Exercise => Return the records exactly, keeping every line as it is.

Data for review =>

....

We ran optB88-vdW on Br2 Ge1 Se1 Sr4 [P2/m, #10] and found that its reflectance at 589 nm is 27.20 %, its refractive index at 589 nm is 2.702, its extinction coefficient at 589 nm is 1.068, its refractive index at 193 nm is 1.881 and its extinction coefficient at 193 nm is 1.301.
We ran DFT (r2SCAN) on La2Zn5Al3 [P-4m2] and found that its lattice constant a is 4.343 Å, its lattice constant c is 10.56 Å, its density is 5.718 g/cm³, its mean distance to the nearest neighbour is 2.691 Å, its shortest distance from La to its first shell of neighbours is 3.300 Å and its longest distance from La to its first shell of neighbours is 3.469 Å.
We ran DFT (r2SCAN) on Al3 La1 Mg4 [P4/mmm, #123] (under biaxial strain of -1% in the (100) plane) and found that its volume is 23.8 Å³/atom.
When HgScAu [P-62m] is calculated with SG4, the formation energy is -0.58 eV/atom.
When Bi [Pnma] is calculated with optPBE-vdW (remark: doubtful), the density of states within about 0.2 eV of the Fermi level is 0.493 states/eV per atom and the mean Fermi velocity is 5.963 10⁵ m/s.
When C1 Co1 Fe2 Sc1 [P4/mmm, #123] is calculated with rVV10, the density of states within about 0.2 eV of the Fermi level is 0.906 states/eV per atom and the spin polarisation near the Fermi level is -56.21 %.
We ran B3LYP on Na1 P2 Tl1 Zn2 [P-3m1, #164] and found that its calculated band gap is 1.52 eV.
We ran PET-OMat-S (machine-learned potential) on Ca1 In2 Pt4 Sn1 [R-3m, #166] (remark: doubtful: it relaxed to a cell whose proportions differ from the given one's by over 8%) and found that its bulk modulus is 79 GPa.
We ran EAM (force field) on Ag2 Au1 Pt1 [R-3m, #166] and found that its volume is 16.1 Å³/atom.
When B1 N5 Sc3 Y1 [Imm2, #44] is calculated with GW (G₀W₀@HSE06), the calculated band gap is 0.54 eV.
When CaTiH6 [R-3] is calculated with DFT-PBEsol (remark: doubtful: the result may have an error that comes from the set-up or the analysis), the reflectance at 589 nm is 10.55 %, the refractive index at 589 nm is 1.351 and the extinction coefficient at 589 nm is 0.717.
When B3Al5As3Sb5 [R3m] is calculated with DFT (r2SCAN), the elastic constant C44 is 38.34 GPa, the Poisson's ratio (Hill average) is 0.253, the Vickers hardness (empirical estimate) is 6.344 GPa, the longitudinal speed of sound in a polycrystal is 5.296 km/s, the transverse speed of sound in a polycrystal is 3.046 km/s and the elastic Debye temperature is 354.4 K.
When La2FePdGe4 [Amm2] (spins ferromagnetic) is calculated with DFT-PBEsol, the volume is 19.7 Å³/atom.
When La2PbZrO6 [R3] is calculated with hybrid DFT (HSE06), the calculated band gap is 4.21 eV.
We ran SCAN+rVV10 on La1 Mn2 Sn2 [I4/mmm, #139] and found that its net magnetic moment is 0.00 μB/atom.
We ran hybrid DFT (HSE06) on TiSiO4 [F-43m] and found that its lowest optical phonon at the zone centre (negative if imaginary) is 32.63 cm⁻¹.
When D022 niobium trialuminide [I4/mmm, #139] is calculated with RPA@r2SCAN, the energy relative to the Pm-3m structure is -184.5 meV/atom.
We ran hybrid DFT (HSE06) on Ga1 In1 O6 Sc2 [R3, #146] (under uniaxial strain of -0.75% in the [11-20] direction) and found that its calculated smallest direct gap is 4.908 eV.
When Ba2 O6 Ru1 Zn1 [Fm-3m, #225] is calculated with SevenNet-0 (machine-learned potential) (remark: not the ground state; without LO-TO splitting), the highest zone-center phonon frequency is 667 cm-1.
We ran rMGGAC on BeAg2GeTe3S [P1] and found that its calculated smallest direct gap is 1.589 eV.
When Ca3Ag2Al [P4/mmm] is calculated with DFT-PBEsol, the bulk modulus is 42 GPa.
When lanthanum scandate (LaScO3) [P3m1, #156] is calculated with DFT-PBEsol, the volume is 13.6 Å³/atom. In the lab, LaScO3 (Pnma) shows a volume of 13.31 Å³/atom (diffraction).
When Nb2MnFeIr2Al2 [P-4m2] (-0.75% biaxial strain in the (001) plane) is calculated with PBEsol+SOC, the net magnetic moment is 0.11 μB/atom.
We ran PET-MAD-S 1.6+D3(BJ) (machine-learned potential) on C22H10Cl4N2 [P-1, #2] (P = 2 GPa) and found that its volume is 11.0 Å³/atom. As measured, C22H10Cl4N2 (P-1) at ambient pressure has a volume of 12.57 Å³/atom (174 K, diffraction).
We ran PET-OMat-S (machine-learned potential) on PdPt2Ni4 [C2/m] and found that its bulk modulus is 202 GPa.
We ran hybrid DFT (HSE06) on Ca3 O14 Sc3 Sn2 Ta1 [P321, #150] (P = 12 GPa) and found that its mean electron effective mass is 0.57 m_e.
When Bi2 S6 Sr3 [R-3m, #166] (cell parameters taken from Sr3Bi2Se6) is calculated with HSE06+D3 (remark: doubtful: a control may not isolate what it is meant to, or may not be quite as described), the calculated smallest direct gap is 2.276 eV.
When La2 O4 Pb1 [Fd-3m, #227] is calculated with hybrid DFT (HSE06), the formation energy is -2.75 eV/atom.
We ran rev-vdW-DF2 on Pt1 S2 Sn1 Te2 [P2/m, #10] (under biaxial strain of -1.2% in the (001) plane) and found that its lattice constant a is 5.679 Å, its lattice constant b is 3.885 Å, its lattice constant c is 6.717 Å, its density is 7.119 g/cm³, its mean distance to the nearest neighbour is 2.556 Å and its shortest distance from Pt to its first shell of neighbours is 2.417 Å.
We ran DFT-PBEsol on MnCoPd2Ni2 [P2/m] and found that its shortest distance from Ni to its first shell of neighbours is 2.499 Å and its longest distance from Ni to its first shell of neighbours is 2.902 Å.
We ran WC on Bi1 Pt1 Se1 [Pmn21, #31] and found that its calculated band gap is 0.00 eV. When Bi1 Pt1 Se1 (pyrite type) is measured, the band gap is 0 eV (a metal, no gap).
We ran SCAN+rVV10 on Ga4AlAsP4 [Imm2] (+6.75% shear strain between [100] and [010]) and found that its mean electron effective mass is 0.32 m_e.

....

Expected answer =>
We ran optB88-vdW on Br2 Ge1 Se1 Sr4 [P2/m, #10] and found that its reflectance at 589 nm is 27.20 %, its refractive index at 589 nm is 2.702, its extinction coefficient at 589 nm is 1.068, its refractive index at 193 nm is 1.881 and its extinction coefficient at 193 nm is 1.301.
We ran DFT (r2SCAN) on La2Zn5Al3 [P-4m2] and found that its lattice constant a is 4.343 Å, its lattice constant c is 10.56 Å, its density is 5.718 g/cm³, its mean distance to the nearest neighbour is 2.691 Å, its shortest distance from La to its first shell of neighbours is 3.300 Å and its longest distance from La to its first shell of neighbours is 3.469 Å.
We ran DFT (r2SCAN) on Al3 La1 Mg4 [P4/mmm, #123] (under biaxial strain of -1% in the (100) plane) and found that its volume is 23.8 Å³/atom.
When HgScAu [P-62m] is calculated with SG4, the formation energy is -0.58 eV/atom.
When Bi [Pnma] is calculated with optPBE-vdW (remark: doubtful), the density of states within about 0.2 eV of the Fermi level is 0.493 states/eV per atom and the mean Fermi velocity is 5.963 10⁵ m/s.
When C1 Co1 Fe2 Sc1 [P4/mmm, #123] is calculated with rVV10, the density of states within about 0.2 eV of the Fermi level is 0.906 states/eV per atom and the spin polarisation near the Fermi level is -56.21 %.
We ran B3LYP on Na1 P2 Tl1 Zn2 [P-3m1, #164] and found that its calculated band gap is 1.52 eV.
We ran PET-OMat-S (machine-learned potential) on Ca1 In2 Pt4 Sn1 [R-3m, #166] (remark: doubtful: it relaxed to a cell whose proportions differ from the given one's by over 8%) and found that its bulk modulus is 79 GPa.
We ran EAM (force field) on Ag2 Au1 Pt1 [R-3m, #166] and found that its volume is 16.1 Å³/atom.
When B1 N5 Sc3 Y1 [Imm2, #44] is calculated with GW (G₀W₀@HSE06), the calculated band gap is 0.54 eV.
When CaTiH6 [R-3] is calculated with DFT-PBEsol (remark: doubtful: the result may have an error that comes from the set-up or the analysis), the reflectance at 589 nm is 10.55 %, the refractive index at 589 nm is 1.351 and the extinction coefficient at 589 nm is 0.717.
When B3Al5As3Sb5 [R3m] is calculated with DFT (r2SCAN), the elastic constant C44 is 38.34 GPa, the Poisson's ratio (Hill average) is 0.253, the Vickers hardness (empirical estimate) is 6.344 GPa, the longitudinal speed of sound in a polycrystal is 5.296 km/s, the transverse speed of sound in a polycrystal is 3.046 km/s and the elastic Debye temperature is 354.4 K.
When La2FePdGe4 [Amm2] (spins ferromagnetic) is calculated with DFT-PBEsol, the volume is 19.7 Å³/atom.
When La2PbZrO6 [R3] is calculated with hybrid DFT (HSE06), the calculated band gap is 4.21 eV.
We ran SCAN+rVV10 on La1 Mn2 Sn2 [I4/mmm, #139] and found that its net magnetic moment is 0.00 μB/atom.
We ran hybrid DFT (HSE06) on TiSiO4 [F-43m] and found that its lowest optical phonon at the zone centre (negative if imaginary) is 32.63 cm⁻¹.
When D022 niobium trialuminide [I4/mmm, #139] is calculated with RPA@r2SCAN, the energy relative to the Pm-3m structure is -184.5 meV/atom.
We ran hybrid DFT (HSE06) on Ga1 In1 O6 Sc2 [R3, #146] (under uniaxial strain of -0.75% in the [11-20] direction) and found that its calculated smallest direct gap is 4.908 eV.
When Ba2 O6 Ru1 Zn1 [Fm-3m, #225] is calculated with SevenNet-0 (machine-learned potential) (remark: not the ground state; without LO-TO splitting), the highest zone-center phonon frequency is 667 cm-1.
We ran rMGGAC on BeAg2GeTe3S [P1] and found that its calculated smallest direct gap is 1.589 eV.
When Ca3Ag2Al [P4/mmm] is calculated with DFT-PBEsol, the bulk modulus is 42 GPa.
When lanthanum scandate (LaScO3) [P3m1, #156] is calculated with DFT-PBEsol, the volume is 13.6 Å³/atom. In the lab, LaScO3 (Pnma) shows a volume of 13.31 Å³/atom (diffraction).
When Nb2MnFeIr2Al2 [P-4m2] (-0.75% biaxial strain in the (001) plane) is calculated with PBEsol+SOC, the net magnetic moment is 0.11 μB/atom.
We ran PET-MAD-S 1.6+D3(BJ) (machine-learned potential) on C22H10Cl4N2 [P-1, #2] (P = 2 GPa) and found that its volume is 11.0 Å³/atom. As measured, C22H10Cl4N2 (P-1) at ambient pressure has a volume of 12.57 Å³/atom (174 K, diffraction).
We ran PET-OMat-S (machine-learned potential) on PdPt2Ni4 [C2/m] and found that its bulk modulus is 202 GPa.
We ran hybrid DFT (HSE06) on Ca3 O14 Sc3 Sn2 Ta1 [P321, #150] (P = 12 GPa) and found that its mean electron effective mass is 0.57 m_e.
When Bi2 S6 Sr3 [R-3m, #166] (cell parameters taken from Sr3Bi2Se6) is calculated with HSE06+D3 (remark: doubtful: a control may not isolate what it is meant to, or may not be quite as described), the calculated smallest direct gap is 2.276 eV.
When La2 O4 Pb1 [Fd-3m, #227] is calculated with hybrid DFT (HSE06), the formation energy is -2.75 eV/atom.
We ran rev-vdW-DF2 on Pt1 S2 Sn1 Te2 [P2/m, #10] (under biaxial strain of -1.2% in the (001) plane) and found that its lattice constant a is 5.679 Å, its lattice constant b is 3.885 Å, its lattice constant c is 6.717 Å, its density is 7.119 g/cm³, its mean distance to the nearest neighbour is 2.556 Å and its shortest distance from Pt to its first shell of neighbours is 2.417 Å.
We ran DFT-PBEsol on MnCoPd2Ni2 [P2/m] and found that its shortest distance from Ni to its first shell of neighbours is 2.499 Å and its longest distance from Ni to its first shell of neighbours is 2.902 Å.
We ran WC on Bi1 Pt1 Se1 [Pmn21, #31] and found that its calculated band gap is 0.00 eV. When Bi1 Pt1 Se1 (pyrite type) is measured, the band gap is 0 eV (a metal, no gap).
We ran SCAN+rVV10 on Ga4AlAsP4 [Imm2] (+6.75% shear strain between [100] and [010]) and found that its mean electron effective mass is 0.32 m_e.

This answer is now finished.